» Work to be completed: Would you please return the lines of the entries below starting at the line that has "When GeP (C2/m)" and ending at the line that has "We ran r2SCAN on KMgAlH6", both included, exactly as they are?

(Beginning of Listed records)

Calculated properties

We ran r2SCAN+rVV10 on semi-Heusler copper manganese antimonide and found that its mean atomic volume is 18.5 Å3/atom.
When K2Au4S3 [I-42m] is calculated with r2SCAN, the ΔHf is -0.60 eV/atom.
Measurements on IrTe2 (C2) find a volume of 23.77 Å³/atom (100 K, diffraction). We ran r2SCAN on iridium ditelluride [P-3m1] (NSP calculation) and found that its mean atomic volume is 25.1 Å3/atom.
When GeP (C2/m) is measured, the volume is 20.75 Å³/atom (90 K, diffraction). When tetragonal GeP [I4mm] is calculated with r2SCAN+D4, the mean atomic volume is 17.6 Å3/atom.
We ran HSE06 on antifluorite diberyllium carbide and found that its computed lowest direct bandgap is 5.15 eV.
We ran r2SCAN on CaMg9O10 [Cmmm] and found that its density ρ is 3.54 g/cc, its decomposition energy ΔEd (compound minus competing phases) is 65 meV atom⁻¹ and its cohesive energy Ec is 5.23 eV/atom.
When PbFCl-type calcium fluoride bromide (start: r²SCAN) is calculated with GW (G₀W₀@r2SCAN), the computed energy gap is 8.13 eV.
We ran PBE on MnRh4Al3 [Im-3m] and found that its mean atomic volume is 13.6 Å3/atom.
In experiments on VB2 (P6/mmm), the bulk modulus is 322 GPa. When AlB2-type VB2 [P6/mmm] is calculated with r2SCAN, the bulk modulus is 296 GPa.
When BaRh2PbBi [I4mm] is calculated with r2SCAN, the ΔHf is -0.45 eV/atom.
We ran r2SCAN on LiNiCuAl [F-43m] and found that its mean atomic volume is 11.8 Å3/atom.
We ran r2SCAN on KMgAlH6 [I4/mmm] and found that its ΔHf is -0.21 eV/atom.
As measured, ZnIn2S4 (hexagonal, P63mc) has an optical gap of 2.44 eV (powder, hydrothermal flower-like particles about 1 um across, approximate value, UV-vis diffuse reflectance). When cubic spinel zinc thioindate is calculated with r2SCAN+rVV10, the computed lowest direct bandgap is 2.04 eV.
When Li2NbH7 [P1] is calculated with a learned potential, the ΔE (lowest other structure found in a search minus this crystal, both relaxed by MLIP only) is 27 meV atom⁻¹.
We ran PBE on BaIn2O4 [Fd-3m] and found that its net spin moment is 0.00 Bohr magnetons per atom.
When Cs3K2NaSb2 [P2/m] is calculated with PBE, the density ρ is 3.23 g/cc, the decomposition energy ΔEd (compound minus competing phases) is 5 meV atom⁻¹ and the cohesive energy Ec is 1.70 eV/atom.
When LaVN3 [Pm-3m] is calculated with PBE, the net spin moment is 0.00 Bohr magnetons per atom.
When K2ZnCoF6 [P4/mmm] is calculated with r2SCAN+U, the maximum atomic magnetic moment μ_max is 2.63 μ_B, the μ_0M_s is 0.00 T and the min(E_non-FM) − EFM is -35 meV per magnetic atom.
When YCoSn [Pnma] is calculated with r2SCAN, the mean atomic volume is 21.1 Å3/atom.
We ran PBEsol on K2PdTe2 [Immm] and found that its mean atomic volume is 31.8 Å3/atom.
When PtAuAl3 [P3m1] (wavelength: 633, thickness: 10) is calculated with r2SCAN+rVV10, from the optical spectrum, the plasma frequency of the Drude term is 5.14 eV.
When EuHfP2 [R-3m] is calculated with r2SCAN, the net spin moment is 0.00 Bohr magnetons per atom.
We ran LDA against the same mixture on Ni6Be3Si2 [R-3m] (compare: mixture) and found that its E(compound) − E(competing-phase mixture) in DFT-LDA is 29 meV atom⁻¹.
Experiment gives Ag2V4O11 (C2/m) a volume of 12.13 Å³/atom (diffraction). We ran r2SCAN+U on ε-silver vanadium oxide and found that its mean atomic volume is 12.3 Å3/atom.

compound & space group & case & functional & surface energy per unit area [J/m2] \\
\hline
orthorhombic LaCuZn$_2$ intermetallic & Cmcm & (001) slab, terminated by Zn over LaCu & r2SCAN & 1.24 \\
tetragonal La$_3$Ni$_2$B$_2$N$_3$ & I4/mmm & (110) slab, terminated by a half layer of Ni over La$_3$B$_2$N$_3$ & r2SCAN & 1.07 \\
tetragonal ZrCuSiP & P4/nmm & (100) slab, terminated by ZrCuSiP over ZrCuSiP & r2SCAN & 1.93 \\
cubic Cs$_2$GeCl$_6$ & Fm$\bar{3}$m & (110) slab, terminated by 2 Cl over Cs$_2$GeCl$_2$ & r²SCAN+rVV10 & 0.22 \\
CuAl3As2Se2 & P-4m2 & (114) surface, ending in CuAl3As2Se2 over CuAl3As2Se2 & r2SCAN & 0.67 \\
cubic TaW intermetallic & Fd$\bar{3}$m & (100) slab, terminated by TaW over TaW & r2SCAN & 3.70 \\
orthorhombic BaAu$_2$GeTe$_4$ & I222 & (010) slab, terminated by 2 Te over BaAu$_2$Ge & r²SCAN+rVV10 & 0.29 \\
tetragonal Ba$_2$HfTe$_2$S$_2$ & I4/mmm & (001) slab, terminated by Te over Ba & r²SCAN+rVV10 & 0.32 \\
Ba2Cu2IrO6 & R-3m & (01-12) surface, ending in BaO over Cu & r2SCAN & 0.78 \\
Pd5Ge & C2/m & (110) surface, ending in Pd over Pd and Pd & r2SCAN & 1.45 \\
TbPd2Si2 & I4/mmm & (103) surface, ending in Pd over Si & r2SCAN & 1.39 \\
purpurite (MnPO$_4$) & - & (101) slab, terminated by 2 O over O & r²SCAN+U & 0.66 \\
cubic BaAuGa intermetallic & P2$_1$3 & (100) slab, terminated by Ga over Ba & r2SCAN & 0.82 \\
LiIO3 & Pna21 & (110) surface, ending in LiO over Li & r2SCAN & 0.41 \\
monoclinic bismuth selenide Bi$_2$Se$_3$ & C2/m & (100) slab, terminated by Se over Bi and Se & r²SCAN+rVV10 & 0.32 \\
Ga4SbAs3 & P-43m & (210) surface, ending in half a plane of SbAs over Ga & r²SCAN+rVV10 & 1.08 \\
tetragonal FePd$_7$ intermetallic & I4/mmm & (101) slab, terminated by a half layer of Fe over Pd & r2SCAN & 1.93 \\
tetragonal YbSn intermetallic & P4/mmm & (100) slab, terminated by a half layer of Sn over Yb & r2SCAN & 0.96 \\
tetragonal barium nickel germanide BaNi$_2$Ge$_2$ & I4/mmm & (110) slab, terminated by a half layer of BaGe$_2$ over 2 Ni & r2SCAN & 1.10 \\
triclinic C$_{12}$H$_{12}$CdN$_{12}$ & P$\bar{1}$ & (110) slab, terminated by H over H and N & r²SCAN+rVV10 & 0.15 \\
low-temperature tetragonal La$_2$NiO$_4$ & - & (001) slab, terminated by 2 O over 2 La & r²SCAN+U & 1.15 \\
monoclinic Sr$_3$Cu$_3$(PO$_4$)$_4$ & C2/c & (10$\bar{1}$) slab, terminated by SrO over O, P, O, O, Cu, O, PO, O, O, SrCu, O, O, PO, O, Cu, O, O, P, O, SrO, SrO, O, P, O, O, Cu, O and O & r2SCAN & 0.85 \\
Ni2DyB2(11-1) surface & C2/c, no. 15 & outermost layer Dy, subsurface Ni & r2SCAN & 1.85 \\
monoclinic KCa(NH$_2$)$_3$ & P2$_1$/c & (001) slab, terminated by H over NH (out of NH$_3$), 2 H (out of NH$_3$), N and K & r2SCAN & 0.34 \\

(End of Listed records)

» Reply to the task:
When GeP (C2/m) is measured, the volume is 20.75 Å³/atom (90 K, diffraction). When tetragonal GeP [I4mm] is calculated with r2SCAN+D4, the mean atomic volume is 17.6 Å3/atom.
We ran HSE06 on antifluorite diberyllium carbide and found that its computed lowest direct bandgap is 5.15 eV.
We ran r2SCAN on CaMg9O10 [Cmmm] and found that its density ρ is 3.54 g/cc, its decomposition energy ΔEd (compound minus competing phases) is 65 meV atom⁻¹ and its cohesive energy Ec is 5.23 eV/atom.
When PbFCl-type calcium fluoride bromide (start: r²SCAN) is calculated with GW (G₀W₀@r2SCAN), the computed energy gap is 8.13 eV.
We ran PBE on MnRh4Al3 [Im-3m] and found that its mean atomic volume is 13.6 Å3/atom.
In experiments on VB2 (P6/mmm), the bulk modulus is 322 GPa. When AlB2-type VB2 [P6/mmm] is calculated with r2SCAN, the bulk modulus is 296 GPa.
When BaRh2PbBi [I4mm] is calculated with r2SCAN, the ΔHf is -0.45 eV/atom.
We ran r2SCAN on LiNiCuAl [F-43m] and found that its mean atomic volume is 11.8 Å3/atom.
We ran r2SCAN on KMgAlH6 [I4/mmm] and found that its ΔHf is -0.21 eV/atom.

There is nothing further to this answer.